The centrist Democratic group Third Way has released an analysis of the 2004 exit polls showing, quite starkly, that Democrats lost the middle class. The tipping point for white voters, the spot where they began voting for Republicans rather than Democrats, was $23,700, not that far above party level. More damaging, the same dynamic was on exhibit with Hispanic voters, who gave us a 21-point margin when their incomes were under $30,000, but only a 10-point win when they made between $30,000 and $75,000.
To some degree, this can all be explained away as priorities. If you're making under $30,000, economic security is likely to be your foremost concern, easily outweighing wars a world away and terrorist threats that have long since become routine. Jack up the incomes and financial stability, though, and more mental space is freed to fret over terrorism, orange alerts, and gay couples.
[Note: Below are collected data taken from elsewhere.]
Neural-network predictions for real and hypothetical materials:

[ML-r2SCAN+rVV10] CuAu (101)/Al-terminated titanium aluminum carbide 312 (0001) interface (remark: this method failed a lab check): interface separation energy = 2.99 J m⁻²
[ML-r2SCAN meta-GGA] K6Ba2Al2Cu14S15 [C2/m]: εs = 11.2
[ML-HSE06 + spin-orbit coupling] Si0.625Ge0.375/Si0.1875Ge0.8125 interface on Si(001) (remark: this method failed a lab check): barrier height for electrons going from Si0.625Ge0.375 to Si0.1875Ge0.8125 = 0.18 eV
[ML-r2SCAN meta-GGA] Sr2PtZn7 [P-4m2, #115]: formation enthalpy = -0.35 eV/atom
[ML-HSE06 hybrid DFT] LaYTi2Si2O10 [P2_1, #4]: predicted bandgap energy = 2.67 eV
[ML-r2SCAN meta-GGA] TiMnIr2(110) [P4/mmm, #123]: electron work function = 4.48 eV
[ML-r2SCAN+rVV10] Ba5Ga6O14 [P2_1/c, #14]: shear modulus = 34.3 GPa
[ML-r2SCAN+rVV10] BiInSe2 [Fd-3m, #227]: K0 = 48.3 GPa
[ML-RPBE] LaCa2Pt(010) [Cmcm, #63]: E_ads of OH (RPBE) = -2.07 eV
[ML-r2SCAN+rVV10 with HSE06 band edges] AlInN2 (110) [wurtzite (10-10)] grown on silicon carbide (110) [F-43m]: barrier height for holes going from AlInN2 to SiC = -0.72 eV
[ML-r2SCAN meta-GGA] Al16Ga12B12O60 glass (remark: a learned potential made the glass): static relative permittivity = 7.8
[ML-r2SCAN meta-GGA] W2TaSi2 [P4/mbm]: room-temperature resistivity = 43.4 μΩ cm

{"compound": "As4 Cu1 Ga2 Li3 S2 Se6", "space_group": "P-1, No. 2", "method": "ML-r2SCAN+rVV10", "mean lattice thermal conductivity with one isotope of each element at 300 K by the Boltzmann equation in r2SCAN [W/(m K)]": 1.75}
{"compound": "O5 Sn1 Zn4 (100)", "space_group": "Pbca, No. 61", "method": "ML-r2SCAN+U", "ionization potential [eV]": 5.58}
{"compound": "Na2Tm2B2TeO10", "space_group": "P21/c", "system": "neutral B vacancy, B-rich", "method": "ML-r2SCAN meta-GGA", "defect formation energy [eV]": 9.43}
{"compound": "NaGe3O4", "space_group": "Cmmm", "system": "(133) surface", "method": "ML-r2SCAN+rVV10", "surface energy [J/m²]": 0.36}
{"compound": "Cs1 Rb1 S2 Se1 Si1", "space_group": "C2/m, No. 12", "method": "ML-r2SCAN meta-GGA", "electronic permittivity": 3.36}
{"compound": "Bi1 Br6 Cs1 Mg1 (11-22)", "space_group": "P312, No. 149", "system": "from the bulk band edges", "method": "ML-r2SCAN+rVV10", "ionization potential [eV]": 6.87}
{"compound": "Ba1 O8 Se2 Sr1", "space_group": "Cm, No. 8", "method": "ML-r2SCAN meta-GGA", "electronic permittivity": 2.76}
{"compound": "Ba8 Ca1 N3 Zn2", "space_group": "Cm, No. 8", "method": "ML-r2SCAN+rVV10", "plasma frequency [eV]": 1.31}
{"formula": "Sr2PuThH4Cl16", "sg": "C2/m, monoclinic", "case": "point defect Ni_{H}", "xc": "ML-r2SCAN+rVV10 with HSE06 band edges", "remark": "further charges may be stable", "acceptor ionization energy (0/-) [eV]": 2.57}
{"formula": "Pnma Nb2C(100) on I4mm BaSrTi2O6(110) [perovskite (100)]", "xc": "ML-r2SCAN+rVV10", "remark": "this method failed a lab check", "work of separation per unit area [J m-2]": 3.08}
{"formula": "Tm2Hf3Sn3N6O6", "sg": "C2, monoclinic", "xc": "ML-r2SCAN", "electron effective mass m* [m0]": 0.37}
{"formula": "amorphous Se0.35Sb0.23In0.22Ag0.2", "xc": "ML-r2SCAN with HSE06's shift", "remark": "a learned potential made the glass; this method failed a lab check", "estimated Eg (Tauc) [eV]": 0.40}
{"formula": "amorphous In0.58Ga0.38Sn0.04Ox", "xc": "ML-r2SCAN+rVV10", "remark": "a learned potential made the glass", "energy of formation ΔEf [eV atom⁻¹]": -1.86}
{"formula": "Sr7HgTe7", "sg": "P4/nmm, tetragonal", "case": "point defect H_{i}", "xc": "ML-HSE06", "remark": "further charges may be stable", "transition level ε(+/0) measured from the VBM [eV]": 0.83}
{"formula": "AlN(0001)/PdTe2 interface", "xc": "ML-r2SCAN with HSE06 band edges", "remark": "this method failed a lab check", "Ec − EF at the interface [eV]": 1.88}
{"formula": "amorphous Sr56Si44 oxide", "xc": "ML-r2SCAN", "remark": "a learned potential made the glass", "per-atom formation energy [eV atom⁻¹]": -3.17}
{"formula": "CuHgSeBr", "sg": "Pmma", "case": "O on Br's site", "xc": "ML-r2SCAN+rVV10 with HSE06 band edges", "remark": "further charges may be stable", "acceptor ionization energy (0/-) [eV]": 0.57}
{"formula": "Eu2AgTaO6", "sg": "P21/m", "case": "(12-1) surface", "xc": "ML-r2SCAN", "surface energy γ [J m-2]": 0.94}
{"formula": "In(101)/ML PtTe2", "xc": "ML-r2SCAN+rVV10", "ideal work of separation (unrelaxed) [J m-2]": 0.57}
{"formula": "La3SrRhO6", "sg": "R-3c, rhombohedral", "xc": "ML-r2SCAN", "G-modulus [GPa]": 54}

orthorhombic AlBN2 [Pmc2_1, no. 26], N antisite on the B site by ML-hybrid DFT (HSE06) (remark: further charges may be stable) → charge-state transition level (0/-) referenced to the VBM 2.96 eV
orthorhombic calcium cyanamide [Pna2_1, no. 33] by ML-DFT (r2SCAN) → predicted band gap 4.31 eV
Y5C3P [R3], (02-21) surface, from the bulk band edges by ML-DFT (r2SCAN) → IP 3.04 eV
Al2O3–AgIr interface, with 7 interfacial O atoms per nm² by ML-DFT (r2SCAN) (remark: a learned potential made the glass) → unrelaxed work of separation 2.06 J m⁻²
Fm-3m Mg2Sn(111) on Fm-3m HfO2(111) by ML-r2SCAN+rVV10 with HSE06 band edges → valence band lineup (Mg2Sn measured from HfO2) 4.99 eV
monoclinic Mg3HfZr2N6 [C2/m, no. 12] by ML-hybrid DFT (HSE06) → high-frequency dielectric constant ε∞ 6.93
orthorhombic KAl(NH2)4 [C222_1, no. 20] by ML-DFT (r2SCAN) → formation energy from the elements -0.56 eV/atom
orthorhombic Cs9SbAs2S12 [P2_12_12_1, no. 19] by ML-r2SCAN+rVV10 → predicted band gap 2.15 eV
BaTh2CoSi6 [I41/amd] by ML-DFT (r2SCAN) → bulk modulus B 98 GPa
trigonal Sc2Ir3Al [P-3m1, no. 164] by ML-DFT (r2SCAN) → bulk modulus B 202 GPa
PbCl4 [P21/c] by ML-DFT (r2SCAN) → clamped-ion permittivity ε∞ computed with the r2SCAN functional 3.33
amorphous La67Si33 oxide by ML-DFT (r2SCAN) (remark: a learned potential made the glass) → ΔEf -3.47 eV/atom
Predictions of a model fitted to DFT (not simulated directly)

Task: estimate the ML model of the study of adsorption in HSE06 (starting from r2SCAN's structures) result for the (-212) surface of La4Y10MgO22 (space group P-1).
Answer: adsorption energy of H by HSE06 0.38 eV

Task: estimate the ML-RPBE result for the (100) surface of calcium gadolinium hafnium oxide Ca$_{2}$Gd$_{2}$Hf$_{2}$O$_{9}$ (space group Pbcn, orthorhombic).
Answer: adsorption energy of CO by RPBE -0.43 eV

Task: estimate the ML-DFT (r2SCAN) result for the (112) surface of iron nickel copper germanide FeNiCuGe$_{2}$ (space group Pmma, orthorhombic).
Answer: adsorption energy of H by r2SCAN -0.57 eV

Task: estimate the ML model of the study of adsorption in HSE06 (starting from r2SCAN's structures) result for the (131) surface of RuZn5 (space group Cmmm).
Answer: adsorption energy of S by HSE06 -1.25 eV

Task: estimate the ML-DFT (r2SCAN) result for the (130) surface of SrCa2Ni2Rh3Au3 (space group Cmmm).
Answer: adsorption energy of F by r2SCAN -2.02 eV

Task: estimate the ML-RPBE result for the (100) surface of PrB2C2 (space group P4/mbm).
Answer: adsorption energy of H by RPBE -0.72 eV

Q: What does ML-RPBE give for the (100) surface of barium platinum gallium germanide Ba$_{2}$Pt$_{4}$Ga$_{3}$Ge (space group P$\bar{4}$m2, tetragonal)?
A: The adsorption energy of N by RPBE is 0.46 eV.

Q: What does ML-RPBE give for the (0001) surface of MoRh$_{7}$ intermetallic (space group P$\bar{6}$m2, hexagonal)?
A: The adsorption energy of O by RPBE is -0.06 eV.

Q: What does ML-RPBE give for the (100) surface of copper zinc sulfide Cu$_{2}$ZnS$_{3}$ (space group Imm2, orthorhombic)?
A: The adsorption energy of CO by RPBE is -0.39 eV.

Task: estimate the ML model of the study of adsorption in HSE06 (starting from r2SCAN's structures) result for the (0001) surface of titanium palladium aluminum germanide Ti$_{3}$Pd$_{4}$AlGe$_{4}$ (space group R3m, rhombohedral).
Answer: adsorption energy of COOH by HSE06 -1.06 eV

Task: estimate the ML-RPBE result for the (112) surface of Fe$_{2}$In$_{4}$TiYZn$_{2}$ (space group I4/mmm, tetragonal).
Answer: adsorption energy of CO by RPBE -1.54 eV

Q: What does ML-RPBE give for the (101) surface of Ge$_{2}$SiTa$_{5}$ (space group I4/mcm, tetragonal)?
A: The adsorption energy of H by RPBE is -1.00 eV.

Q: What does ML-DFT (r2SCAN) give for the (101) surface of barium palladium oxide BaPdO$_{3}$ (space group Imma, orthorhombic)?
A: The adsorption energy of NH3 by r2SCAN is -1.22 eV.

Q: What does an ML model of the study of adsorption in HSE06+D4 (starting from r2SCAN's structures) give for the (112) surface of manganese titanium oxide Mn$_{5}$Ti$_{3}$O$_{16}$ (space group Cm, monoclinic)?
A: The adsorption energy of OH by HSE06+D4 is 0.91 eV.

Task: estimate the ML-DFT (r2SCAN) result for the (210) surface of AsPdS (space group P2$_{1}$3, cubic).
Answer: adsorption energy of CO by r2SCAN -0.72 eV

Q: What does ML-RPBE give for the (10$\bar{1}$7) surface of C$_{3}$H$_{9}$AlO$_{9}$ (space group R$\bar{3}$, rhombohedral)?
A: The adsorption energy of OH by RPBE is 1.56 eV.

Task: estimate the ML-DFT (r2SCAN) result for the (100) surface of yttrium gallium silicide Y$_{4}$Ga$_{3}$Si (space group Pmm2, orthorhombic).
Answer: adsorption energy of OH by r2SCAN -2.24 eV

Task: estimate the ML model of the study of adsorption in HSE06 (starting from r2SCAN's structures) result for the (001) surface of molybdenum aluminum germanide MoAlGe$_{2}$ (space group P4$_{2}$/mnm, tetragonal).
Answer: adsorption energy of H by HSE06 -0.38 eV

Q: What does an ML model of the study of adsorption in HSE06+D4 (starting from r2SCAN's structures) give for the (110) surface of ZrTi$_{2}$Ru$_{3}$ intermetallic (space group P4/mmm, tetragonal)?
A: The adsorption energy of F by HSE06+D4 is -2.32 eV.

Task: estimate the ML model of the study of adsorption in HSE06 (starting from r2SCAN's structures) result for the (100) surface of C$_{2}$In$_{7}$STe$_{4}$Zr$_{4}$ (space group P$\bar{4}$m2, tetragonal).
Answer: adsorption energy of H by HSE06 -0.34 eV

Task: estimate the ML model of the study of adsorption in HSE06 (starting from r2SCAN+rVV10's structures) result for the (11$\bar{4}$) surface of Fr$_{3}$GeS$_{3}$ (space group C2/m, monoclinic).
Answer: adsorption energy of CO by HSE06 -0.19 eV

Q: What does ML-RPBE give for the (001) surface of yttrium selenide Y$_{5}$Se$_{7}$ (space group C2/m, monoclinic)?
A: The adsorption energy of N by RPBE is -0.05 eV.

Q: What does ML-DFT (r2SCAN) give for the (100) surface of sodium chromium arsenide Na$_{3}$Cr$_{15}$As$_{19}$ (space group P2$_{1}$/m, monoclinic)?
A: The adsorption energy of S by r2SCAN is -1.09 eV.

Task: estimate the ML model of the study of adsorption in HSE06 (starting from r2SCAN+rVV10's structures) result for the (0001) surface of ZnMg$_{2}$Pd$_{3}$ intermetallic (space group P6$_{3}$/mmc, hexagonal).
Answer: adsorption energy of S by HSE06 -1.30 eV

Q: What does an ML model of the study of adsorption in HSE06 (starting from r2SCAN's structures) give for the (100) surface of MgPd$_{2}$Sn$_{3}$ intermetallic (space group Fd$\bar{3}$m, cubic)?
A: The adsorption energy of CH3 by HSE06 is 0.74 eV.

Q: What does ML-RPBE give for the (001) surface of TiPd$_{3}$ intermetallic (space group Cmcm, orthorhombic)?
A: The adsorption energy of O by RPBE is -0.52 eV.

Task: estimate the ML-DFT (r2SCAN) result for the (111) surface of VCrCoPt intermetallic (space group Pmmm, orthorhombic).
Answer: adsorption energy of H2O by r2SCAN -0.82 eV

Task: estimate the ML model of the study of adsorption in HSE06 (starting from r2SCAN's structures) result for the (110) surface of magnesium tantalum oxide MgTa$_{2}$O$_{6}$ (space group C2/c, monoclinic).
Answer: adsorption energy of OH by HSE06 2.13 eV

Q: What does ML-RPBE give for the (11$\bar{2}$0) surface of MgZn$_{5}$Ag$_{5}$Pd$_{11}$ intermetallic (space group R$\bar{3}$, rhombohedral)?
A: The adsorption energy of CO by RPBE is -1.19 eV.

Q: What does an ML model of the study of adsorption in HSE06+D4 (starting from r2SCAN's structures) give for the (100) surface of O$_{4}$ReSi (space group Cmmm, orthorhombic)?
A: The adsorption energy of OH by HSE06+D4 is -0.28 eV.

Task: estimate the ML model of the study of adsorption in HSE06+D4 (starting from r2SCAN's structures) result for the (201) surface of Ho$_{2}$Au$_{2}$In intermetallic (space group P4/mbm, tetragonal).
Answer: adsorption energy of H by HSE06+D4 -0.66 eV

Task: estimate the ML model of the study of adsorption in HSE06+D4 (starting from r2SCAN's structures) result for the (001) surface of cobalt titanium oxide Co$_{2}$Ti$_{3}$O$_{8}$ (space group C2/m, monoclinic).
Answer: adsorption energy of F by HSE06+D4 0.79 eV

All this, I think, shows why a simple return to populism isn't going to do the trick, at least not in any long-term way. A more forthright approach to the class war -- and there is a class war, no matter what Bob Novak says -- will help the party, but only by reassuring voters that we're as eager to destroy the jihadists as we are to reign in the corporations will we regain power. Well, at least that's how we'll regain power if Bush doesn't destroy this country's finances, if the risky mortgages home buyers are using doesn't destroy the country's savings, and the whole place doesn't fall into a severe recession. Because if that happens, then then the under $23,000 constituency will be huge, and the Democrats will clean up. I'd much prefer we go with the first strategy, but there are those times when it seems like the second is being forced to manifest.